Before You Install Sentry

Before you install Sentry, verify the prerequisites and performance guidelines.

Prerequisites

Verify the following prerequisites:

  • CDH 5.1.0 or higher managed by Cloudera Manager 5.1.0 or higher.
  • If you want to configure high availability for Sentry, you must have CDH 5.13.0 or higher and Cloudera Manager 5.13.0 or higher installed.
  • If you want to enable Sentry high availability, you must use a relational database, not a flat file, for the Sentry service database.
  • You must have a Java version installed that has JDK-8055949 fixed.
  • HiveServer2 and the Hive Metastore (HMS) running with strong authentication. For HiveServer2, strong authentication is either Kerberos or LDAP. For the Hive Metastore, only Kerberos is considered strong authentication (to override, see Securing the Hive Metastore).
  • If you want to use Sentry with Impala, you must have Impala 1.4.0 or higher running with strong authentication. With Impala, either Kerberos or LDAP can be configured to achieve strong authentication.
  • If you want to use Sentry with Cloudera Search, the Sentry service must be configured with a database. You must have Cloudera Search for CDH 5.1.0 or higher installed. Solr supports using Sentry beginning with CDH 5.1.0. The following features were added at different releases:
    • Sentry with policy files was added in CDH 5.1.0. Note that you cannot configure Sentry high availability with policy files because high availability requires Sentry to use a relational database.
    • Sentry with config support was added in CDH 5.5.0.
    • Sentry with a relational database-backed Sentry service was added with CDH 5.8.0. If you want to use high availability for Sentry with Solr, you must use this version of Solr or higher because Sentry must be configured with a relational database.
  • Implement Kerberos authentication on your cluster. For instructions, see Enabling Kerberos Authentication for CDH.

Performance Guidelines

Use the following guidelines for optimal performance:
  • Creating a large number of roles in Sentry can slow all aspects of Sentry performance. Use 5,000 or fewer roles for best performance.
  • Set the HMS heap size to at least 10 GB. This is required because by default, Sentry uses 12 connections to communicate with HMS. To verify the HMS heap size, open the Hive service, click the Configuration tab, and search for the Java Heap Size of Hive Metastore Server in Bytes property.
  • Cloudera recommends that for each Sentry host, you have 2.25 GB memory per million objects in the Hive database. Hive objects include servers, databases, tables, partitions, columns, URIs, and views.

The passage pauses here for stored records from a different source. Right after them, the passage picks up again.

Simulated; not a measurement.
{"formula": "CuSbS2", "space_group": "Pnma", "property": "the optical frequencies, with the atoms that move in each", "method": {"name": "lattice dynamics at Γ, starting from the crystal as relaxed in rev-vdW-DF2", "program": "VASP 6.6.1", "run_in": "rev-vdW-DF2", "as_run": ["VASP calculated the vibrations at Γ from displacements in rev-vdW-DF2, for the relaxed crystal."], "in_general": "The harmonic frequencies at the zone centre of the primitive cell are calculated in the ground state's own method and magnetic order, for a metal or an insulator. They leave out the longitudinal shift, anharmonicity and the rest of the zone, so they can't show that a crystal is stable. Against 15 or more crystals' measurements, r²SCAN's and HSE06's highest frequency was typically 2 or 3% off, more if soft. Our DFT code gives the force constants, or VASP the forces on displaced atoms, from which our own scripts take them. The scripts impose the crystal's symmetry and the acoustic sum rule, and find the modes."}, "notes": ["VASP calculated the vibrations at Γ from displacements in rev-vdW-DF2, for the relaxed crystal."], "values": {"lowest_optical_vibration_at_Γ_in_cm⁻¹": 29, "highest_vibration_at_Γ_without_the_longitudinal_shift_in_cm⁻¹": 329}, "structure": {"cell": {"a": 6.09, "b": 3.807, "c": 14.401}, "sites": [["Cu", "4c", 0.2481, 0.25, 0.1727], ["Sb", "4c", 0.2736, 0.25, 0.9388], ["S", "4c", 0.1237, 0.25, 0.3228], ["S", "4c", 0.3749, 0.25, 0.597]], "relaxed_in": "rev-vdW-DF2", "starting_structure": "a measured one from the Crystallography Open Database"}, "notes_on_the_results": {"notes": ["Optical vibrations at Γ in cm⁻¹, each with the element that has the largest share of its kinetic energy: 29 (78% Sb), 37 (84% Sb), 42 (88% Sb), 42 (47% Cu), 43 (63% Sb), 58 (47% Cu), 61 (67% Sb), 61 (79% Cu), 62 (72% Cu), 67 (79% Cu), 67 (52% Sb), 75 (43% Cu), 85 (55% Cu), 103 (58% Sb), 104 (70% Sb), 125 (61% Cu), 126 (67% Cu), 129 (73% Cu), 140 (76% Cu), 144 (38% Cu), 146 (59% Cu), 165 (60% S), 169 (95% S), 171 (74% S), 181 (80% S), 191 (74% S), 199 (88% S), 201 (87% S), 221 (90% S), 233 (81% S), 243 (76% S), 244 (88% S), 248 (79% S), 250 (83% S), 252 (83% S), 268 (85% S), 274 (84% S), 298 (87% S), 303 (87% S), 304 (88% S), 309 (90% S), 309 (88% S), 315 (93% S), 322 (91% S), 329 (87% S). In a polar crystal these are the transverse frequencies.", "Each element's frequency in cm⁻¹, if one of its atoms moved in every primitive cell, all in step, with the other atoms held, as a root mean square over sites and directions: Cu 130, Sb 121 and S 238. That leaves out the forces between an atom and its own copies, the nearest 3.8 Å away, so an atom that moved alone could be far faster. The root mean square of all the frequencies at Γ, with the three acoustic ones as zero, is 190 cm⁻¹."]}, "run_times": {"this_calculation": ["VASP, rev-vdW-DF2 forces in one displaced cell for Γ phonons, 32 runs (16 atoms): from 4.1 min (80 k-points) to 19 min (264 k-points) on 16 vCPUs, summing to 4.6 h."]}}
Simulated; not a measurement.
{"formula": "CsCa(N3)3·H2O", "space_group": "P-1", "property": "spin–orbit splittings at the band edges", "method": {"name": "r²SCAN with spin–orbit coupling", "program": "dft", "known_error": "In our tests on 11 semiconductors with no atom heavier than tellurium, r²SCAN's split-off energies were typically 5% under the measured ones (in Carrier and Wei, arXiv:cond-mat/0403409), while its gaps are usually too narrow, and its spin splittings have had only one test against measurement (Sakano et al., arXiv:1205.3005)."}, "notes": ["The bands, and so the gap, were made self-consistent with spin–orbit coupling, with no atom moved.", "The crystal has an inversion, which with time reversal keeps every level twofold, so no band's spins are split.", "Coordinates of k are in the reciprocal axes of the conventional cell.", "The remaining notes are on the crystal's structure and ground state.", "r²SCAN makes azides too stable beside N₂. So an azide can seem stable though the real one would release energy by giving off N₂.", "The gap in r²SCAN is typically 20 to 30% too narrow, by our tests."], "structure": {"cell": {"a": 6.835, "b": 7.569, "c": 8.793, "alpha": 71.24, "beta": 82.72, "gamma": 80.39}, "sites": [["Cs", "2i", 0.2424, 0.1806, 0.0956], ["Ca", "2i", 0.3097, 0.1871, 0.6], ["O", "2i", 0.1075, 0.4019, 0.7208], ["N", "2i", 0.0408, 0.8172, 0.4472], ["N", "2i", 0.1852, 0.8664, 0.4661], ["N", "2i", 0.2297, 0.6192, 0.893], ["N", "2i", 0.2559, 0.7743, 0.8705], ["N", "2i", 0.2799, 0.9313, 0.8504], ["N", "2i", 0.3077, 0.436, 0.3387], ["N", "2i", 0.3326, 0.9187, 0.4826], ["N", "2i", 0.3905, 0.5704, 0.2908], ["N", "2i", 0.4709, 0.7044, 0.2421], ["H", "2i", 0.026, 0.5419, 0.3113], ["H", "2i", 0.1565, 0.4909, 0.7612]], "relaxed_in": "r²SCAN", "starting_structure": "a measured one from the Crystallography Open Database"}, "values": {"r²SCAN_gap_without_the_coupling_eV": 4.5, "r²SCAN_gap_with_the_coupling_eV": 4.5, "valence_top_at": "zone-boundary point k = (0.5, 0.5, 0)", "conduction_bottom_at": "near k = (0.5, 0.44, 0.23)", "valence_spin_splitting_meV": 0, "valence_spin_splitting_coefficient_α_eV_Å": 0, "conduction_spin_splitting_meV": 0, "conduction_spin_splitting_coefficient_α_eV_Å": 0}, "ground_state": {"method": "r²SCAN", "program": "dft", "energy_above_hull_meV_per_atom": 206, "magnetic_order": "none"}, "notes_on_the_results": {"notes": ["Without the coupling, neither edge is a threefold level that lies clear of the other bands, so no split-off energy is given."]}, "run_times": {"this_property": ["r²SCAN+SOC single point with band energies (28 atoms, 24 k-points, with a search for the band edges over many further k-points): 27 s on 16 vCPUs (AMD EPYC)."]}}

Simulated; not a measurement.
{"formula": "Sr3Bi2F", "space_group": "Pnma", "property": "plasma frequency and Fermi velocity", "method": {"name": "r²SCAN+rVV10", "program": "The DFT code and BoltzTraP2 26.3.1", "known_error": "In our tests on 28 metals, its plasma frequencies missed the measured ones by 13% in the median and were mostly too high, most of all in the magnets Fe and FeSn, at 1.7 and 2.6 times the measured."}, "notes": ["BoltzTraP2 interpolated the bands from 152 irreducible k-points. The sums over the Fermi surface are at 300 K, without spin–orbit coupling. The plasma frequency is Drude's, unscreened. All electrons are taken to have one mean free path λ, which isn't calculated. Correlations that make electrons heavier are left out."], "caution": "Some of these results are doubtful; see the notes after them.", "values": {"plasma_frequency_eV": 2.88, "rms_fermi_velocity_1e5_m_per_s": 7.03, "resistivity_times_mean_free_path_1e-16_ohm_m2": 44.3, "lowest_plasma_frequency_eV": 0.17, "highest_plasma_frequency_eV": 4.96, "resistivity_times_mean_free_path_along_best_axis_1e-16_ohm_m2": 15.0, "resistivity_times_mean_free_path_along_worst_axis_1e-16_ohm_m2": null}, "structure": {"cell": {"a": 9.782, "b": 4.237, "c": 18.837}, "sites": [["Sr", "4c", 0.0228, 0.25, 0.1049], ["Sr", "4c", 0.1225, 0.25, 0.5802], ["Sr", "4c", 0.3127, 0.25, 0.7726], ["Bi", "4c", 0.2473, 0.25, 0.9546], ["Bi", "4c", 0.4259, 0.25, 0.219], ["F", "4c", 0.3589, 0.25, 0.6356]], "relaxed_in": "r²SCAN+rVV10", "starting_structure": "a calculated one from the Alexandria database"}, "ground_state": {"method": "r²SCAN+rVV10", "program": "dft", "energy_above_hull_meV_per_atom": 47, "magnetic_order": "none"}, "notes_on_the_results": {"notes": ["The plasma frequency is 4.96 eV along b, 0.51 along a and 0.17 along c, with a root mean square of 2.88. On their own k-mesh, these sums have 0.21 states per eV and atom at the Fermi level.", "The resistivity times λ is 15.0 × 10⁻¹⁶ Ω m² along b, 902 along a and 13000 along c, with a harmonic mean of 44.3. A product of over 999 isn't given as a value, since it is only rough, and the k-mesh's noise can make it far too low.", "A plasma frequency under 0.2 eV may be mostly the k-mesh's noise.", "Its free electrons move almost only along one direction. Such a metal often opens a gap by a Peierls distortion, which needs a larger cell or less symmetry than the relaxation allows.", "The remaining notes are on the crystal's structure and ground state.", "Spin–orbit coupling takes the ground state's density of states at the Fermi level from 0.21 to 0.25 per eV per atom."]}, "run_times": {"this_property": ["r²SCAN+rVV10 single point with band energies, 5 runs (24 atoms, 72 k-points): from 43 s (bands at 64 k-points) to 3.8 min (bands at 320 k-points) on 16 vCPUs (Intel Xeon), summing to 11 min.", "BoltzTraP2, band interpolation and Boltzmann transport, 3 runs (24 atoms, 11 bands): from 3 s (152 irreducible k-points) to 4 s (64 irreducible k-points) on 4 vCPUs (AMD EPYC), summing to 11 s.", "Together these used 3.0 vCPU-hours."]}}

    Make sure that the JVM heap size is set to a value that is appropriate for the memory requirements. You can check the heap size in Cloudera Manager. Open the Sentry service, click the Configuration tab, and search for the Java Heap Size of Sentry Server in Bytes property. Set that property to the maximum size for the Java process heap memory.

    The amount of memory that Sentry requires increases linearly as the number of objects in the Hive database increases. The graph below shows the memory required for Sentry based on the number of Hive objects.

    Sentry Memory Usage Based on Hive Objects

  • You can configure the number of notifications Sentry fetches from HMS at a time to reduce the overhead of getting all HMS notifications at once. This is especially useful when running large DDL jobs. To configure the number of notifications, open the Sentry service in Cloudera Manager and view the Configuration tab. Search for the Sentry Service Advanced Configuration Snippet (Safety Valve) for sentry-site.xml property. Click the plus sign (+) to add a new parameter. In the Name field, enter sentry.hms.fetch.size. In the Value field, enter the number of events that you want Sentry to fetch at a time. For example, if Sentry needs to fetch 1,000 events, you can enter 100 in the Value field, and Sentry will fetch 100 events 10 times instead of all 1,000 events in the same fetch.